Krakow, Cloud Computing, and the Industry-Academia Bridge
One of the most consequential experiences of Percy’s mobility period came when he travelled from Bialystok to Krakow to participate in a Cloud Computing EuroClear Hackathon. The event exposed him to enterprise-grade cloud platforms deployed in real industrial contexts, but it was the broader culture of innovation surrounding the hackathon that made the deepest impression.
“Almost every week, companies host workshops, competitions and networking events for both students and industry professionals. This culture of bridging academia and industry is something the Harare Institute of Technology can benefit greatly from, and in many ways is already well positioned to lead.” Percy said.
Percy returned from Krakow with a concrete vision: semester-based hackathons at HIT themed around Zimbabwe’s priority sectors, agriculture, mining, energy, and fintech, judged by industry partners; companies sponsoring final-year capstone projects; smart NFC payment systems on campus; and card-based access control for laboratories and server rooms, modelled on the systems he encountered in Polish hotels.
Nkosiyapha’s own exposure to professional software development tools and enterprise Java frameworks at BUT points in the same direction: a call for HIT to deepen its alignment with international industry standards, embedding tools like Git, performance profiling, and enterprise application frameworks into its Software Engineering curriculum as standard practice rather than electives.
It is the kind of thinking that Erasmus+ is designed to catalyse: students who do not merely absorb international experience but actively translate it into proposals to develop their home institutions and communities.
Coming Home: What They Carried Back
When asked to summarise what the experience gave them, each student’s answer reaches well beyond the academic transcript. For Dazylin, it was the deepening of technical knowledge alongside a newfound appreciation for adaptability and cross-cultural communication. For Yvonne, a global perspective and professional discipline were shaped by Polish values of punctuality and structure. For Precious, resilience, confidence, and a sharpened identity as a practitioner in information security. For Percy, an international understanding of how technology universities can drive national development.
And for Nkosiyapha, it was the wholeness of the experience, the sense that four months in Poland had delivered not just new technical competencies in AI, enterprise Java, recommender systems, and software tooling, but a more complete version of himself as a software engineering professional: independent, analytically rigorous, and ready for the demands of real-world practice.

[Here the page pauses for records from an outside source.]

With PBEsol, we obtain for CdTi$_{6}$N$_{4}$ (space group Cmcm) an E$_{form}$ of -1.4 eV atom⁻¹.
With r2SCAN, we obtain for beta-Mn-type Mo$_{3}$Al$_{2}$C an E$_{form}$ of -0.2 eV atom⁻¹.
Calculations on ordered Sn$_{0.25}$Ge$_{0.75}$O$_{2}$ (space group Immm) with HSE06 yield an E$_{form}$ of -1.6 eV atom⁻¹.
With r2SCANh, we obtain for Zn$_{15}$SnTa$_{8}$N$_{24}$ (space group P1) an E$_{form}$ of -0.6 eV atom⁻¹.
With r2SCAN+rVV10, we obtain for SrZnSe$_{2}$ (space group P$\bar{4}$m2) an E$_{form}$ of -1.3 eV atom⁻¹.
With r2SCAN+rVV10, we obtain for Ge$_{4}$SiS$_{6}$ (space group Cc) an E$_{form}$ of -0.3 eV atom⁻¹.
Calculations on Ta$_{2}$CrB$_{2}$ (space group P4/mbm) with r2SCAN yield an E$_{form}$ of -0.7 eV atom⁻¹.
Calculations on BaGeTeO$_{6}$ (space group P312) with HSE06 yield an E$_{form}$ of -1.8 eV atom⁻¹.
Calculations on CoAlSi (space group P2$_{1}$/m) with r2SCAN yield an E$_{form}$ of -0.4 eV atom⁻¹.
Calculations on Y$_{6}$Bi$_{17}$NbO$_{36}$ (space group P1) with r2SCAN yield an E$_{form}$ of -1.9 eV atom⁻¹.
Calculations on orthorhombic bismuth metasilicate (space group Cmc2$_{1}$) with r2SCAN+rVV10 yield an E$_{form}$ of -2.0 eV atom⁻¹.
With r2SCANh, we obtain for Ag16BiGa7B8S32 (space group P1) (no spin) an E$_{form}$ of -0.5 eV atom⁻¹.
Calculations on Co$_{2}$Ga (space group Pnma) with r2SCAN yield an E$_{form}$ of -0.1 eV atom⁻¹.
With r2SCAN, we obtain for Sr5Ta4O15 (space group P-3c1) an E$_{form}$ of -3.3 eV atom⁻¹.
Calculations on ErNiGeSi$_{2}$ (space group Cmmm) with r2SCAN yield an E$_{form}$ of -0.7 eV atom⁻¹.
Calculations on Ge$_{2}$Sb$_{2}$Se$_{5}$ (space group P$\bar{3}$m1) with r2SCAN+rVV10 yield an E$_{form}$ of -0.2 eV atom⁻¹.
Calculations on PrMg$_{2}$Au$_{4}$ (space group I4/mmm) with r2SCAN yield an E$_{form}$ of -0.7 eV atom⁻¹.
With r2SCAN, we obtain for Si$_{2}$BP (space group I2$_{1}$2$_{1}$2$_{1}$) an E$_{form}$ of -0.1 eV atom⁻¹.
Calculations on layered perovskite Sr2RuO4 (space group I4/mmm) with r2SCAN yield an E$_{form}$ of -2.4 eV atom⁻¹.
With r2SCAN, we obtain for MoPd (space group Pmma) an E$_{form}$ of 0.0 eV atom⁻¹.
Calculations on Sr$_{4}$Cr$_{3}$O$_{9}$ (space group P3) with r2SCAN yield an E$_{form}$ of -2.8 eV atom⁻¹.
Calculations on BaPbTi$_{2}$O$_{6}$ (space group Pmm2) with HSE06 yield an E$_{form}$ of -2.8 eV atom⁻¹.
With r2SCAN, we obtain for CuZn3InS5 (space group P1) an E$_{form}$ of -0.8 eV atom⁻¹.
Calculations on Y$_{12}$Sn$_{5}$S$_{28}$ (space group P1) with r2SCAN+rVV10 yield an E$_{form}$ of -1.8 eV atom⁻¹.
Calculations on CrVO4-type InPO4 (space group Cmcm) with HSE06 yield an E$_{form}$ of -2.1 eV atom⁻¹.
Calculations on Tb$_{2}$FeCo$_{2}$ (space group Immm) with r2SCAN yield an E$_{form}$ of -0.1 eV atom⁻¹.
With r2SCAN, we obtain for Zr2NiGa3 (space group Cm) an E$_{form}$ of -0.7 eV atom⁻¹.
With r2SCAN+U+rVV10, we obtain for Zn2V4O9 (space group P1) an E$_{form}$ of -2.3 eV atom⁻¹.
Calculations on ThGeO4 (space group I41/amd) with r2SCAN yield an E$_{form}$ of -3.0 eV atom⁻¹.
Calculations on CaCu$_{2}$Si (space group P6$_{3}$/mmc) with r2SCAN yield an E$_{form}$ of -0.3 eV atom⁻¹.
Calculations on Sc$_{16}$InGe$_{7}$Se$_{32}$ (space group P$\bar{4}$3m) with HSEsol yield an E$_{form}$ of -1.4 eV atom⁻¹.
With r2SCAN, we obtain for HfVP (space group Pnma) an E$_{form}$ of -1.2 eV atom⁻¹.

DFT results

- Mg<sub>3</sub>TaIr<sub>4</sub> in P4/mmm, #123, V<sub>Mg</sub><sup>×</sup> defect (site 1 of 3), 32-atom simulation cell, with respect to the elemental phases: r²SCAN defect formation energy 3.87 eV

“The knowledge and competencies gained during this period directly support my Bachelor of Science in Software Engineering at HIT and contribute positively to my preparation for a professional career in the software engineering field,” Nkosiyapha added.
Yvonne’s closing reflection speaks for all five:
“This Erasmus experience transformed me academically, professionally, socially, and personally. I gained advanced technical skills, cultural awareness, independence, and a global perspective. This chapter has prepared me for future challenges and reaffirmed my belief in the power of education beyond borders,” Yvonne reflected.
The five students are unanimous in their gratitude to HIT for facilitating this opportunity, and to Bialystok University of Technology for welcoming them so generously. They are equally united in their belief that international mobility is not a luxury, but a formative investment in the kind of technology professionals that Zimbabwe needs and deserves.
Bialystok is many thousands of kilometres from Harare. In every way that matters, however, these five students have made that distance smaller, for themselves, for HIT, and for every future student who will one day stand in Poland, clutching a translation app, and slowly, joyfully, learning to say Dzień dobry.